Silverlight offers you the following features:

•  WPF and XAML: Silverlight includes Windows Presentation Foundation (WPF) technology, which greatly extends the elements in the browser for creating UI. WPF lets you create immersive graphics, animation, media, and other rich client features, extending browser-based UI beyond what is available with HTML alone. Extensible Application Markup Language (XAML) provides a declarative markup syntax for creating WPF elements. See Creating User Interfaces with Silverlight for more information.
•  Extensions to JavaScript: Silverlight provides extensions to the universal browser scripting language that provide powerful control over the browser UI, including the ability to work with WPF elements.
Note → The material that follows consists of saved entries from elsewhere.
Computed values

CH3C(CH)OH(ads) → CH2C(CH)OH(ads) + H(ads) on the Ru(10-11) surface by optB88-vdW//rev-vdW-DF2 (remark: not checked against measurements) -> reaction energy (each species adsorbed separately) -0.24 eV
the reaction HCO* → CH* + O* on Mo(321) by RPBE//rev-vdW-DF2 (remark: not checked against measurements) -> reaction energy (each species adsorbed separately) -1.45 eV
First-principles data

When AlGa2NP2 (No. 44) is calculated with N12 (remark: without LO-TO splitting), the highest optical phonon frequency at Γ is 520 cm⁻¹.
We ran PET-OMAD-S (machine-learned potential) on CuHf2W (No. 123) (remark: without LO-TO splitting) and found that its highest optical phonon frequency at Γ is 166 cm⁻¹.
When Sr6CuN (C2/m) is calculated with PBEsol (remark: without LO-TO splitting), the highest optical phonon frequency at Γ is 252 cm⁻¹.
We ran PBEsol on double perovskite AlNbO6Sr2 ((111) biaxial strain, ε = +3%) (remark: without LO-TO splitting) and found that its highest optical phonon frequency at Γ is 788 cm⁻¹.
When AuHf2Mn (No. 123) is calculated with HSE12s (remark: without LO-TO splitting), the highest optical phonon frequency at Γ is 241 cm⁻¹.
When HSY (No. 194) ((11-20) biaxial strain, ε = -1%) is calculated with PBEsol (remark: without LO-TO splitting), the highest optical phonon frequency at Γ is 1250 cm⁻¹.
When Co2N (No. 58) is calculated with PBEsol (remark: without LO-TO splitting), the highest optical phonon frequency at Γ is 632 cm⁻¹.
When RuCu3 (I4/mmm) is calculated with PBEsol (remark: without LO-TO splitting), the highest optical phonon frequency at Γ is 263 cm⁻¹.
DFT results

We ran PET-OMAD-S (machine-learned potential) on Zr (Fm-3m) and found that its average volume per atom is 22.2 Å³ per atom. In experiments on Zr (Im-3m), the volume is 23.72 Å³/atom (diffraction).
We ran DFT-PBEsol on zinc-blende indium phosphide (F-43m) (+2% uniaxial strain along [111]) and found that its average volume per atom is 25.6 Å³ per atom. When unstrained InP (F-43m) is measured, the volume is 25.41 Å³/atom (diffraction).
We ran PET-OMAD-S (machine-learned potential) on MgTiSe3 (R-3) and found that its average volume per atom is 21.6 Å³ per atom.
When zinc-blende BP (F-43m) (-3% biaxial strain in the (111) plane) is calculated with DFT-PBEsol, the average volume per atom is 11.0 Å³ per atom. When unstrained BP (F-43m) is measured, the volume is 11.68 Å³/atom (diffraction).
When magnesium silicide (Mg$_2$Si) (Fm-3m) (+3% uniaxial strain along [111]) is calculated with PET-OMAD-S (machine-learned potential), the average volume per atom is 21.5 Å³ per atom. As measured, unstrained Mg2Si (Fm-3m) has a volume of 21.22 Å³/atom (diffraction).
When Hf2CN (P4/mmm) is calculated with DFT-PBE, the average volume per atom is 12.2 Å³ per atom.
We ran PET-OMAD-S+D3(BJ) (machine-learned potential) on ordered Sc$_{0.5}$Al$_{0.5}$N (R-3m) and found that its average volume per atom is 9.5 Å³ per atom.
We ran DFT-PBEsol on NaBiTe$_2$ (R-3m) and found that its average volume per atom is 32.1 Å³ per atom.
We ran LAK on antifluorite sodium oxide (-1% uniaxial strain along [001]) and found that its average volume per atom is 13.7 Å³ per atom. Experimentally, unstrained Na2O (Fm-3m) has a volume of 14.25 Å³/atom (diffraction).
We ran Tersoff (force field) on 2H-silicon carbide (+0.8% biaxial strain in the (0001) plane) and found that its average volume per atom is 10.5 Å³ per atom. Experimentally, unstrained SiC (P63mc) has a volume of 10.34 Å³/atom (diffraction).
We ran DFT (LDA) on LiAgGe (P6$_3$/mmc) and found that its average volume per atom is 16.0 Å³ per atom.
We ran DFT-PBEsol on face-centered cubic palladium (at 20 GPa) and found that its average volume per atom is 13.4 Å³ per atom. In experiments on Pd (Fm-3m) at ambient pressure, the volume is 14.75 Å³/atom (diffraction).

DFT-HSE06 predicts that Va(Si)-C(Si) in c-Si (charge +1, spin 1/2, about C3v symmetry, nucleus: Si with 4 Si at 2.35 to 2.36 Å, 5.55 Å from the atom with the most spin, mean of 3 alike) (remark: sensitive to the k-mesh; the isotropic part lacks core polarization) has a ²⁹Si isotropic hyperfine coupling constant of -6.43 MHz and an anisotropic HF interaction constant b for ²⁹Si (defined by A∥ = a + 2b) of -1.91 MHz.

VSn2 [P6222], (0001) surface, 7.3 Å film; PBEsol+DMFT; largest paramagnetic-state d-shell local moment at long times 2.937 μB; largest unscreened (instantaneous) d-shell local moment 3.269 μB
iron tantalum sulfide FeTa2S6 [#12], 2D slab, 2 layers; PBEsol+DMFT; largest paramagnetic-state d-shell local moment at long times 2.114 μB; largest unscreened (instantaneous) d-shell local moment 2.397 μB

[r2SCAN with independent particles and r2SCAN's gap] α-NbO2 in I4_1/a, no. 88, r2SCAN-optimized structure (remark: at long wavelengths): refractive index = 3.23, birefringence = 0.269
[r2SCANh] tetragonal SrMoO4 (remark: of the electrons alone, at long wavelengths): refractive index = 1.83, birefringence = 0.000566 [experiment: refractive index = 1.94 (scheelite, single crystal)]
[r2SCAN with independent particles and r2SCAN's gap, at long wavelengths] PbF2 in Fm-3m, on the r2SCAN structure: refractive index = 1.86, birefringence = 0.000 [experiment: refractive index = 1.766 (8-coordinated Pb, at 589 nm)]
[PBEsol] B1 MgS, r2SCAN-optimized structure (remark: on the structure from r²SCAN, of the electrons alone, at long wavelengths): refractive index = 2.35, birefringence = 0.000 [experiment: refractive index = 2.271 (B1, at 589 nm)]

DFT results

1. ScIn2AlN4(100) surface (I-4), slab thickness = 12.0 Å: DFT (r2SCAN) electron affinity 5.03 eV
2. Sc3Pt2Ga3(10-10) surface (P-62m), slab thickness = 12.2 Å: DFT (r2SCAN) work function 3.65 eV
3. Ba2CrO3F (P4/nmm), neutral barium-site vacancy (VBa) (next to 9 O), simulation box of 28 atoms: DD-r²SCANH calculated largest energy gap near the Fermi level 0.652 eV, calculated gap between the highest occupied and lowest unoccupied levels 0.000 eV, total magnetic moment per cell 10 μB, max. atomic spin moment m_s 2.833 μB
4. Ti2Ir2Co2GaAl (P-4m2), manganese on the titanium site (MnTi) (site 1 of 2), on 1 of 8 sublattice sites: DFT (r2SCAN) a-axis lattice constant 4.235 Å, unit-cell edge length c 5.977 Å, average of the 8 shortest interatomic distances from the doping site 2.592 Å, volume change per atom -0.527 %
5. Fe5Pt2PdNi2 (P4/mmm): DFT (PBEsol) magnetization M 1.62 μ_B/atom
6. CdSnO2 (P1), neutral tin-site vacancy (VSn) (site 1 of 3), 24-atom supercell, elemental reference states: rev-vdW-DF2 defect formation enthalpy ΔH_f 5.49 eV
7. RbKZn2P2 (P-3m1): DFT (PBEsol) average volume per atom 24.6 Å3/atom
8. Co5Pt3Pd2 (P4/mmm): DFT (LDA) average DOS within approximately ±0.4 eV of the Fermi level 1.315 states/eV per atom, DOS spin polarization near E_F -59.30 %, max. atomic spin moment m_s 1.837 μB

•  Cross-browser, cross-platform support: Silverlight runs the same on all popular browsers (on any platform). You can design and develop your application without having to worry about which browser or platform your users have.
•  Integration with existing applications: Silverlight integrates seamlessly with your existing JavaScript and ASP.NET AJAX code to complement functionality you have already created.
•  Access to the .NET Framework programming model and to associated tools: You can create Silverlight-based applications using dynamic languages such as managed JScript and IronPython as well as languages such as C# and Visual Basic. You can use development tools such as Visual Studio to create Silverlight-based applications.
•  LINQ: Silverlight includes language-integrated query (LINQ), which enables you to program data access using intuitive native syntax and strongly typed objects in .NET Framework languages.

If you already use ASP.NET, you can integrate Silverlight with the server and client capabilities of ASP.NET that you are familiar with. You can create server-based resources in ASP.NET and use the AJAX capabilities of ASP.NET to interact with server-based resources without interrupting the user.